Work to complete: Show all lines from the material that carry the word "neutral".

Entries provided:
<<<<
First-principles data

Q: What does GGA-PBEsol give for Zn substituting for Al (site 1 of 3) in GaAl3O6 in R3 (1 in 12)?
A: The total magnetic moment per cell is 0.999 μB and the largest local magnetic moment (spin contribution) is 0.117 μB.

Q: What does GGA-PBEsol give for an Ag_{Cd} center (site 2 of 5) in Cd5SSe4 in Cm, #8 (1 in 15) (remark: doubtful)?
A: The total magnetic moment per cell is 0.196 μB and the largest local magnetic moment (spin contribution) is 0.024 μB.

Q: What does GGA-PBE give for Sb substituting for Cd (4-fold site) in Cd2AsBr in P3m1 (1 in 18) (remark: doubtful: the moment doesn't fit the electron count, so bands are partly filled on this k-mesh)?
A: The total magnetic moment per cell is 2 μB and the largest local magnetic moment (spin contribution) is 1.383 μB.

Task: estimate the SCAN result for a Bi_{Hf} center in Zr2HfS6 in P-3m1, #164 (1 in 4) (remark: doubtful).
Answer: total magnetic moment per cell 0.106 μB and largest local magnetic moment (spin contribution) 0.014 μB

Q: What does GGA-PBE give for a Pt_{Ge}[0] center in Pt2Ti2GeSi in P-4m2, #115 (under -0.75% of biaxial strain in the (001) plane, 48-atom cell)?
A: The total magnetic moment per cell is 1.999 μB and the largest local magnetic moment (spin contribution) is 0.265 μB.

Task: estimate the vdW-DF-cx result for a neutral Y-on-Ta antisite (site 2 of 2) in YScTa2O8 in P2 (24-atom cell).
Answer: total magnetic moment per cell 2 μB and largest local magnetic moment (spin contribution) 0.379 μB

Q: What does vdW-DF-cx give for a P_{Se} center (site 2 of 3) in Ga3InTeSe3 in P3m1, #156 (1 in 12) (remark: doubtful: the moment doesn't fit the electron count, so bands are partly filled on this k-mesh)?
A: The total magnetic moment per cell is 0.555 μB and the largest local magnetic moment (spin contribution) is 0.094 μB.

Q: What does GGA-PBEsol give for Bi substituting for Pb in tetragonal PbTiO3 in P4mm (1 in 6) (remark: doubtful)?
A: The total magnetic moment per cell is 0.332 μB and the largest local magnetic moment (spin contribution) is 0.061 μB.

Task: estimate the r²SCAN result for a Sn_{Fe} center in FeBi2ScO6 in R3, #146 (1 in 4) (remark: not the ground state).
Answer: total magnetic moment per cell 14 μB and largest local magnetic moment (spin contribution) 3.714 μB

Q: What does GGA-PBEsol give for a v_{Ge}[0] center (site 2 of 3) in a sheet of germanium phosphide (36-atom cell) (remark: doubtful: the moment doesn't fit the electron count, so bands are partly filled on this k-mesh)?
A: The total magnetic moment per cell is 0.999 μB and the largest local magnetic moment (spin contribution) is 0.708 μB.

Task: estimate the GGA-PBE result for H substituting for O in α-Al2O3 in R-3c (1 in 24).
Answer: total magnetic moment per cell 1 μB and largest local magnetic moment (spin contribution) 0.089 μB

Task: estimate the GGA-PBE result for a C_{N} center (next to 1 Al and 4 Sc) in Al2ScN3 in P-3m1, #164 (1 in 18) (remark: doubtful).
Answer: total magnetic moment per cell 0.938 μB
>>>>
<<<<
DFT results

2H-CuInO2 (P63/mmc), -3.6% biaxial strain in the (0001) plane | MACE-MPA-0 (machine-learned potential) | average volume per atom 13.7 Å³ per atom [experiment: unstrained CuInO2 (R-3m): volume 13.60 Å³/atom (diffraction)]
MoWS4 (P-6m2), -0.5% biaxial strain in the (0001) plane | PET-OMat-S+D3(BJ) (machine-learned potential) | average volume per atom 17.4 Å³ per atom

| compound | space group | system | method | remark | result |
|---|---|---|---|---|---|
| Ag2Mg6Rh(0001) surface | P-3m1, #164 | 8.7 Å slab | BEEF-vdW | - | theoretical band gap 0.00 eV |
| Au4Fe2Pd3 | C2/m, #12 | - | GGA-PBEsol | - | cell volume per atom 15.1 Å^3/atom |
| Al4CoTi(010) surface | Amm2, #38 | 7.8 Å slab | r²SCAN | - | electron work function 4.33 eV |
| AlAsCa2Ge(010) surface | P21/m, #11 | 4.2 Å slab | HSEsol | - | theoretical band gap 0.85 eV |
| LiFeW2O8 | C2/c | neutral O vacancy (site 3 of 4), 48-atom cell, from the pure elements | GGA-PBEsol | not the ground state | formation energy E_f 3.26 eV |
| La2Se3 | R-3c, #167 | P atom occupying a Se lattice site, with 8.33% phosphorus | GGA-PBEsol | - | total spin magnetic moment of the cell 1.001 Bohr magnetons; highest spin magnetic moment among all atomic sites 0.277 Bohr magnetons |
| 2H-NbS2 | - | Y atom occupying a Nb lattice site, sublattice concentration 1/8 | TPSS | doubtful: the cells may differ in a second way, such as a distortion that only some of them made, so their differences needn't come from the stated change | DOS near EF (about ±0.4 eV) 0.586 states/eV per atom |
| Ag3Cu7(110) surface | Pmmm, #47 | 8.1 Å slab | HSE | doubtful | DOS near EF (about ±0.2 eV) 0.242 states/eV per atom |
>>>>
<<<<
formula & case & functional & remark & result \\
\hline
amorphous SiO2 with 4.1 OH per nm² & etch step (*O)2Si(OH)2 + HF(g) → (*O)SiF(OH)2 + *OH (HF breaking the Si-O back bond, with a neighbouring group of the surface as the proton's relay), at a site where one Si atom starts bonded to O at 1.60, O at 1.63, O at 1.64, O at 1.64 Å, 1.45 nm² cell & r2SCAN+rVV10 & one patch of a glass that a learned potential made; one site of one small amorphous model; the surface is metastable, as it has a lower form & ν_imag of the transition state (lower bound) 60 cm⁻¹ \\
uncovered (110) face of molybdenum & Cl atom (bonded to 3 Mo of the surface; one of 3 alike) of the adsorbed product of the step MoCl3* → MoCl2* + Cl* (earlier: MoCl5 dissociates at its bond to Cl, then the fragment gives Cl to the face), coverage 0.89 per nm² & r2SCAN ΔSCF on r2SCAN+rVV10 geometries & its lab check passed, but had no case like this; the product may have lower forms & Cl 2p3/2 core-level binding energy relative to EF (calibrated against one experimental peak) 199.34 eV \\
>>>>
Written response:
Task: estimate the vdW-DF-cx result for a neutral Y-on-Ta antisite (site 2 of 2) in YScTa2O8 in P2 (24-atom cell).
| LiFeW2O8 | C2/c | neutral O vacancy (site 3 of 4), 48-atom cell, from the pure elements | GGA-PBEsol | not the ground state | formation energy E_f 3.26 eV |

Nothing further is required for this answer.